FENDER SKIRTS: I haven’t thought about “fender skirts” in years. When I was a kid I considered it such a funny term; made me think of a car in a dress!!
Thinking about “fender skirts” started me thinking about other words that have quietly disappeared from our language with hardly a notice.
Like “CURB FEELERS” and “STEERING KNOBS.” Since I’d been thinking of cars, my mind naturally went that direction first. Any kids reading this will have to find some elderly person over 60 to explain some of these terms to them.
Remember “CONTINENTAL KITS?” They were rear bumper extenders and spare tire covers that were supposed to make any car as cool as a Lincoln Continental.

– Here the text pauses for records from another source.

Density: theory against experiment

Na3Fe(CO3)(PO4) (P21/m)
- calculated, r²SCAN+U: 3.07 g/cm³
- experiment: 3.05 g/cm³ (bonshtedtite, X-ray cell)
- experiment: 2.95 g/cm³ (bonshtedtite, specific gravity)

Cs2MnBr4 (Pnma)
- calculated, r²SCAN+U+rVV10: 3.99 g/cm³
- calculated, r²SCAN+rVV10: 4.02 g/cm³
- experiment: 3.81 g/cm³ (orthorhombic, flotation)
- experiment: 3.92 g/cm³ (orthorhombic, X-ray density)

Ag8GeS6 (Pna21)
- calculated, r2SCAN meta-GGA: 6.2 g/cm³
- calculated, HSE06 hybrid DFT: 6.05 g/cm³
- experiment: 6.21 g/cm³ (argyrodite, single crystal)

Ca2Al3O5(OH)3 (Cmce)
- calculated, r2SCAN meta-GGA: 2.76 g/cm³
- experiment: 2.74 g/cm³ (single crystal, X-ray density, X-ray diffraction)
How well do first-principles methods describe Ba2MgMoO6 (Fm-3m)?

Lattice constant a
- calculated, PBEsol: 8.067 Å
- calculated, r²SCAN: 8.095 Å
- calculated, HSE06: 8.075 Å
- lab: 8.084 Å

Band gap
- calculated, GW (G₀W₀@r2SCAN): 3.80 eV
- calculated, r2SCANh: 3.31 eV
- calculated, PBE0: 4.23 eV
- calculated, r2SCAN+U: 2.55 eV
- calculated, DD-r2SCANH with spin-orbit coupling: 4.21 eV
- calculated, DD-r2SCANH: 4.20 eV
- calculated, HSE06: 3.46 eV
- calculated, r2SCAN+rVV10: 2.50 eV
- calculated, an optimally tuned hybrid with spin-orbit coupling: 3.99 eV
- calculated, r²SCAN: 2.48 eV
- calculated, PBEsol: 2.10 eV
- calculated, PBE: 2.14 eV
- calculated, LDA: 2.08 eV
- calculated, AM05: 2.15 eV
- lab: 2.7 eV (powder, diffuse reflectance)

Highest zone-center phonon (calculated without LO-TO splitting)
- calculated, r2SCAN+U: 781 cm⁻¹
- calculated, PBEsol: 776.4 cm⁻¹
- calculated, r²SCAN: 779 cm⁻¹
- lab: 779 cm⁻¹ (powder, Raman)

How well do first-principles methods describe matlockite-type BaClF (P4/nmm)?

C12: calculated: rVV10 28.6 GPa; PBEsol 26.93 GPa; SCAN 29.4 GPa; PBE0 23.2 GPa; HSE06 23.4 GPa; LDA 33.6 GPa; PET-OMat-S (machine-learned potential) 22.66 GPa; r²SCAN 26 GPa; PBE 22.58 GPa; optB86b-vdW 27.7 GPa; SevenNet-l3i5 (machine-learned potential) 19.54 GPa; r2SCANh 25.9 GPa; MS2 26.2 GPa; r2SCAN+rVV10 28.7 GPa | measured: 28.2 GPa (sound velocities)
Bulk modulus: calculated: vdW-DF2 43.1 GPa; r²SCAN 46.7 GPa; vdW-DF3-opt2 48.2 GPa; RPA, on the r2SCAN structure 52.1 GPa; LDA 56 GPa; HSE06 43.3 GPa; PBE 40.87 GPa; PBEsol 47.76 GPa; r2SCAN+rVV10 50 GPa; PBE0 43.4 GPa; AFQMC on the volume (with the RPA's size correction and r2SCAN+rVV10's curve) 51 GPa; AM05 42.7 GPa; MS2 45.7 GPa; HSE06+D3 48.6 GPa | measured: 44 GPa (single crystal, 298 K, ultrasonic pulse echo and Brillouin scattering); 45 GPa (powder, high-pressure X-ray diffraction); 62 GPa
C13: calculated: PET-OMat-S (machine-learned potential) 31.13 GPa; LDA 45.8 GPa; revPBE 27.1 GPa; AM05 33.8 GPa; PBE0 34.4 GPa; vdW-DF3-opt2 38.3 GPa; r²SCAN 37.1 GPa; LAK 41.2 GPa; HSE06 34.3 GPa; PBE 32.3 GPa; MS2 36.6 GPa; r2SCAN+D4 38.2 GPa; rev-vdW-DF2 36.9 GPa; PBEsol 38.39 GPa | measured: 31.9 GPa (sound velocities)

Eu3Ga8 (Immm): theory against experiment

Volume
- expt.: 22.66 Å³/atom (diffraction)
- expt.: 22.65 Å³/atom (diffraction)
- calculated, r²SCAN: 21.92 Å³/atom
- calculated, PBE: 22.34 Å³/atom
CrVF5 (C2/c): theory against experiment

### Net moment
| source | value | notes |
|---|---|---|
| measured | 0.123 μB | saturation moment per atom |
| GGA-PBE | 0 μB/atom | calculated |
| r2SCAN+U+rVV10 | 0 μB/atom | calculated |
| r2SCAN meta-GGA | 0 μB/atom | calculated |
| r2SCAN+U | 0 μB/atom | calculated |
| PBE+U | 0 μB/atom | calculated |
| r2SCAN+rVV10 | 0 μB/atom | calculated |

### Curie-Weiss temperature
| source | value | notes |
|---|---|---|
| measured | -95 K | - |
| measured | -51 K | magnetic susceptibility |
| r2SCAN+U | 17 K | calculated |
LiCuO (I4/mmm): calculated and measured properties

Lattice constant a: calculated: DFT (PBEsol) 8.351 Å; DFT (PBE) 8.512 Å; r2SCAN meta-GGA 8.393 Å | measured: 8.514 Å (diffraction)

How well do first-principles methods describe C7H12INO (P-1)?

Volume
- measured: 9.99 Å³/atom (293 K, diffraction)
- calculated, r²SCAN+rVV10: 9.2 Å³/atom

When did we quit calling them “EMERGENCY BRAKES??” At some point “parking brake” became the proper term. I miss the hint of drama that went with “emergency brake.”
I’m sad, too, that almost all the old folks are gone who would call the accelerator the “foot feed.”
Didn’t you ever wait at the street for your daddy to come home, so you could ride the “running board” up to the house?
Here’s a phrase I heard all the time in my youth but never anymore – “store-bought.” Of course, just about everything is store-bought these days. But once it was bragging material to have a store-bought dress or a store-bought bag of candy.
“Coast to coast” is a phrase that once held all sorts of excitement and now means almost nothing. Now we take the term “worldwide” for granted.
This floors me on a smaller scale, “wall-to-wall” was once a magical term in our homes. In the ’50s, everyone covered his or her hardwood floors with, wow, wall-to-wall carpeting! Today, everyone replaces their wall-to-wall carpeting with hardwood floors. Go figure!!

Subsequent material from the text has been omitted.